Program architecture
As with any good (!) Integrated Develepment Environment the user must be able to start a new project writing
the source code, assemble it and finally execute it, possibly with some sort of visual aid of what is happening.
This is how my project was implemented. It is based on three major sections, which are the Editor/Assembler
, the Simulator and the I/O Panel & Monitor.
The complete process starts writing a text source code with the Editor and then assembling it with the Assembler (in the same
module) which generates some files, one of which is the executable.
The executable, loaded in the Simlator window, runs and interfaces with the I/O panel
The graphic appearence is highly customizable using the Option Panel; preferencies and IDE variables are stored before
quitting the program.
Directories
The program expects to find the necessary files in the following directories which must reside in the
same program (VBP or EXE) directory:
- Resources - contains pictures used to build the program
- Includes - contains the tables and the common labels definitions
- Aux prog - some utility programs (mainly, a kernel label building tool)
- Sources - stores the sources text files
- Codes - stores the executable files generated by Assembler
- Tables - stores the auxiliary files generated by Assembler
Files
The IDE uses and produces a number of files types with these associations:
- .TXT - source files inside Sources
- .HEX - executables produced by Assembler and used by Simulator
- .LST - listing of the assembled file; useful to print for documentation
- .ASS - working files used by Assembler (quite a sort of metalanguage); not to care about
- .TBL - list of defined labels; not to care about
- .VAR - list of defined variables; not to care about
- .TIP - list of defined tooltips; not to care about
Alternative to the Editor
The source files are standard text documents which can be created with any text editor.
To respect the format expected by the Assembler, the user must only follow these guidelines:
- LABELS: must start at the very first position (no blanks allowed before)
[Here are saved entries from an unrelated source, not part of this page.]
# Surrogate-model predictions for possibly hypothetical materials (not first-principles results)

[ML-HSE06] ordered Hg0.125Cd0.875Te (F-43m, No. 216), tellurium interstitial (remark: further charges may be stable): (+/0) donor level above the valence band = 0.31 eV
[ML-r²SCAN with HSE06 band edges] Nd10S19 (P4_2/n, No. 86), sulfur-site fluorine (remark: further charges may be stable; 4f levels left out): (+/0) donor level above the valence band = 1.18 eV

Estimates, from a fitted model

# ML-estimated H_V [GPa]; ML-estimated atomic volume [Å³]; ML-estimated Debye temperature [K]; ML-estimated volume modulus [gigapascals]
MoZrHfC3 = 21 11.83 620 260
Ce0.94La0.06Cu2.2Si2 = 6.9 16.59 370 110
TiB4 = 36 8.19 1200 240
Zr0.7Ta0.3B2 = 22 9.78 810 250
V0.94W0.06C = 29 9.42 870 290
CH2O3 = 1.2 9.91 320 11
Ge2LuPtAs4 = 4.8 20.5 260 100
ScHf2 = 1.9 23.2 240 80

# Properties predicted by machine learning (not first-principles results)

formula	symmetry	theory	lowest plasmon energy ħω_pl [eV]
Ni2Ag4GeP11W	I4/mmm	ML-DFT (r2SCAN)	18.9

Surrogate-model predictions.

Within ML-DFT (r2SCAN), GaInTiNaSbO8 [Pnma, No. 62] (remark: without LO-TO splitting) is found to have a maximum zone-center phonon frequency (no LO-TO splitting) of 832 cm^-1.
MgCaTe2 [P3m1, No. 156] was studied in ML-r2SCAN+rVV10 (remark: without LO-TO splitting), where its maximum zone-center phonon frequency (no LO-TO splitting) equals 259 cm^-1.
Compound; Method; Remark; Work per unit area to separate the interface into two free surfaces [J/m^2]
C2/m Al2O3(100) on Pnma SrY2O4(001); ML-r2SCAN+rVV10; this method failed a lab check; 1.19
thortveitite-type lutetium pyrosilicate (010)/cubic ScPd3 (110) interface; ML-r2SCAN+rVV10; this method failed a lab check; 2.27
orthorhombic CaTi2O4 (021)/rhombohedral lithium tantalate (11-20) interface; ML-r2SCAN+rVV10; this method failed a lab check; 2.34
fcc rhodium (111)/rhombohedral RbNdO2 (0001) interface; ML-r2SCAN+rVV10; this method failed a lab check; 0.52
orthorhombic GeAsSe (001)/monoclinic arsenic telluride (001) interface; ML-r2SCAN+rVV10; this method failed a lab check; 0.25
orthorhombic dicalcium silicate (100)/cubic rubidium hexachloroplatinate (100) interface, lattice match 3; ML-r2SCAN+rVV10; this method failed a lab check; 0.43
cubic indium arsenide (100)/orthorhombic SrGa2Te4 (010) interface; ML-r2SCAN+rVV10; this method failed a lab check; 0.56
rhombohedral PdCoO2 (0001)/orthorhombic distrontium silicide (001) interface; ML-r2SCAN+rVV10; this method failed a lab check; 3.68
cubic calcium fluoride (110)/orthorhombic calcium zirconate (100) interface; ML-r2SCAN+rVV10; this method failed a lab check; 1.16
orthorhombic SrCaGe (100)/cubic gallium phosphide (110) interface; ML-r2SCAN+rVV10; this method failed a lab check; 1.09
monoclinic molybdenum dioxide (100)/cubic lead selenide (100) interface; ML-r2SCAN+rVV10; this method failed a lab check; 0.66
β-Ta2N (11-2-1)/tetragonal strontium peroxide (001) interface; ML-r2SCAN+rVV10; this method failed a lab check; 6.60
Pm-3m LuMg(111) on Pnma SrIn2O4(100); ML-r2SCAN+rVV10; this method failed a lab check; 4.41
fcc platinum (111)/cubic beryllium sulfide (110) interface; ML-r2SCAN+rVV10; this method failed a lab check; 1.37
hexagonal Ru7B3 (0001)/rhombohedral MgAl2Se4 (0001) interface; ML-r2SCAN+rVV10; this method failed a lab check; 1.14
P-4m2 HgCdTe2(001) [zincblende (100)] on Pmn21 AgCd2GaS4(100); ML-r2SCAN+rVV10; this method failed a lab check; 0.37
cubic LuRh2 (110)/rhombohedral KPrO2 (10-14) interface; ML-r2SCAN+rVV10; this method failed a lab check; 1.58
tetragonal Nb5Se4 (110)/tetragonal lanthanum oxyfluoride (101) interface; ML-r2SCAN+rVV10; this method failed a lab check; 0.78
Cmc21 MoP2(010) on Cmcm YGe3(010); ML-r2SCAN+rVV10; this method failed a lab check; 2.18
Fm-3m Ca(111) on Fm-3m LuS(100); ML-r2SCAN+rVV10; this method failed a lab check; 1.00
zircon-type gadolinium vanadate (110)/hexagonal indium nitride (10-10) interface; ML-r2SCAN+rVV10; this method failed a lab check; 1.08
Fm-3m HfN(100) on P21/m TaS3(10-2); ML-r2SCAN+rVV10; this method failed a lab check; 1.81
CsCl-type PrHg (100)/trigonal titanium disulfide (0001) interface; ML-r2SCAN+rVV10; this method failed a lab check; 2.81
Fd-3m PrPt2(100) on I4/mmm Bi2O2Se(103); ML-r2SCAN+rVV10; this method failed a lab check; 2.10
cubic Laves phase YPt2 (111)/cubic scandium nitride (100) interface; ML-r2SCAN+rVV10; this method failed a lab check; 1.98
fcc gold (111)/rhombohedral nickel subsulfide (10-11) interface; ML-r2SCAN+rVV10; this method failed a lab check; 1.44
cubic lanthanum monotelluride (100)/half-Heusler lithium zinc nitride (100) interface, lattice match 2; ML-r2SCAN+rVV10; this method failed a lab check; 1.47
tetragonal Y2BiO2 (001)/monoclinic tantalum oxynitride (111) interface; ML-r2SCAN+rVV10; this method failed a lab check; 2.48
Pna21 BiInO3(100) on C2/c Bi2Se3O10(100); ML-r2SCAN+rVV10; this method failed a lab check; 0.89
rock-salt magnesium oxide (100)/α-Ge3N4 (10-10) interface; ML-r2SCAN+rVV10; this method failed a lab check; 1.32
orthorhombic CaAg (001)/hexagonal lithium arsenide (0001) interface; ML-r2SCAN+rVV10; this method failed a lab check; 0.82
tetragonal zinc phosphide (100)/tetragonal pentatungsten trisilicide (101) interface; ML-r2SCAN+rVV10; this method failed a lab check; 2.67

# Output of a DFT surrogate for real and hypothetical materials

We ran ML-r2SCAN meta-GGA on NbO4Sb in Pnna, no. 52 and found that its clamped-ion permittivity ε∞ computed with the r2SCAN functional is 5.56.
We ran ML-r2SCAN meta-GGA on Mg2Sn2AsP3 in C2 and found that its clamped-ion permittivity ε∞ computed with the r2SCAN functional is 8.5.
We ran ML-r2SCAN meta-GGA on AsB2N3O11P4 in Cc, no. 9 and found that its electronic dielectric constant is 2.75.
We ran ML-HSE06 hybrid DFT on InGaCrF6 in C2 and found that its electronic dielectric constant is 2.41.
We ran ML-r²SCAN0 on calcium metatantalate in Pnma, no. 62 and found that its electronic dielectric constant is 3.99.
When Lu3O24Sc4Y9 in P3c1, no. 158 is calculated with ML-r2SCAN meta-GGA, the clamped-ion permittivity ε∞ computed with the r2SCAN functional is 3.99.
We ran ML-HSE06 hybrid DFT on CaNd6O10 in P2_1/c, no. 14 and found that its electronic dielectric constant is 3.92.
We ran ML-r2SCAN meta-GGA on inverse spinel nickel aluminate in P4_122, no. 91 and found that its clamped-ion permittivity ε∞ computed with the r2SCAN functional is 3.58.
When CdNa2Se4Ti in Pc, no. 7 is calculated with ML-HSE06 hybrid DFT, the electronic dielectric constant is 4.73.
We ran ML-r2SCAN meta-GGA on K3TmP2 in P-3m1 and found that its clamped-ion permittivity ε∞ computed with the r2SCAN functional is 5.48.
We ran ML-HSE06 hybrid DFT on ZnIrSbSeS in Pca21 and found that its electronic dielectric constant is 10.5.
When Ag4BaTe3 in P4/mmm, no. 123 is calculated with ML-r²SCANh, the electronic dielectric constant is 8.8.
When AgAsKRb in P2_1/m, no. 11 is calculated with ML-HSE06 hybrid DFT, the electronic dielectric constant is 5.91.
We ran ML-HSE06, on the structure from r²SCAN on AuCrGeMnO6 in Pnma, no. 62 and found that its electronic dielectric constant is 4.96.
We ran ML-r2SCAN meta-GGA on Ge2KN3 in Cmc2_1, no. 36 and found that its clamped-ion permittivity ε∞ computed with the r2SCAN functional is 4.79.
When Ge2MgO5 in Pbam, no. 55 is calculated with ML-r2SCAN meta-GGA, the clamped-ion permittivity ε∞ computed with the r2SCAN functional is 3.53.
When Ba2NdO6Sb in P2_1/c, no. 14 is calculated with ML-HSE06 hybrid DFT, the electronic dielectric constant is 3.83.
We ran ML-r2SCAN meta-GGA on BaO5Sr2Zr in Imm2, no. 44 and found that its clamped-ion permittivity ε∞ computed with the r2SCAN functional is 3.90.
We ran ML-HSE06 hybrid DFT on GeLi2Se5Ti in P4/nmm, no. 129 and found that its electronic dielectric constant is 7.35.
We ran ML-r²SCAN+rVV10 and PBEsol+U on Bi6Se10Zn in R-3m, no. 166 and found that its electronic dielectric constant is 18.1.
We ran ML-r²SCAN and r²SCAN+rVV10 on K2PdS4W in Fddd, no. 70 and found that its electronic dielectric constant is 5.37.
We ran ML-r²SCAN+U and HSE06 on TaSnSb2O6 in R3 and found that its electronic dielectric constant is 5.07.
When GeI4Mg in P2/m, no. 10 is calculated with ML-r2SCAN meta-GGA, the clamped-ion permittivity ε∞ computed with the r2SCAN functional is 5.29.
We ran ML-r²SCANh on Al6Br2Mg7N8 in P6_3/m, no. 176 and found that its electronic dielectric constant is 5.54.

- COMMENTS: are recognized by a trailing ';' (semicolon) - they can start anywhere
- INSTRUCTIONS and OPERATOR: there must be 1 blank space (at least) separating the preceeding text
- END: this keyword directive must be present at the end of source code
Performance
Despite of being written in VB, and possibly not very optimized, the execution speed is quite good.
On my Pentium IV 2.4GHz, the compiled version runs at about 500 I/Sec (Instructions per second) with I/O enabled (and used);
disabling the main windows animation (program tracking), it reaches about 32K I/Sec; disabling even the I/O window (which
disables the Memory Map and Variables refresh too), it arrives at about 150K I/sec.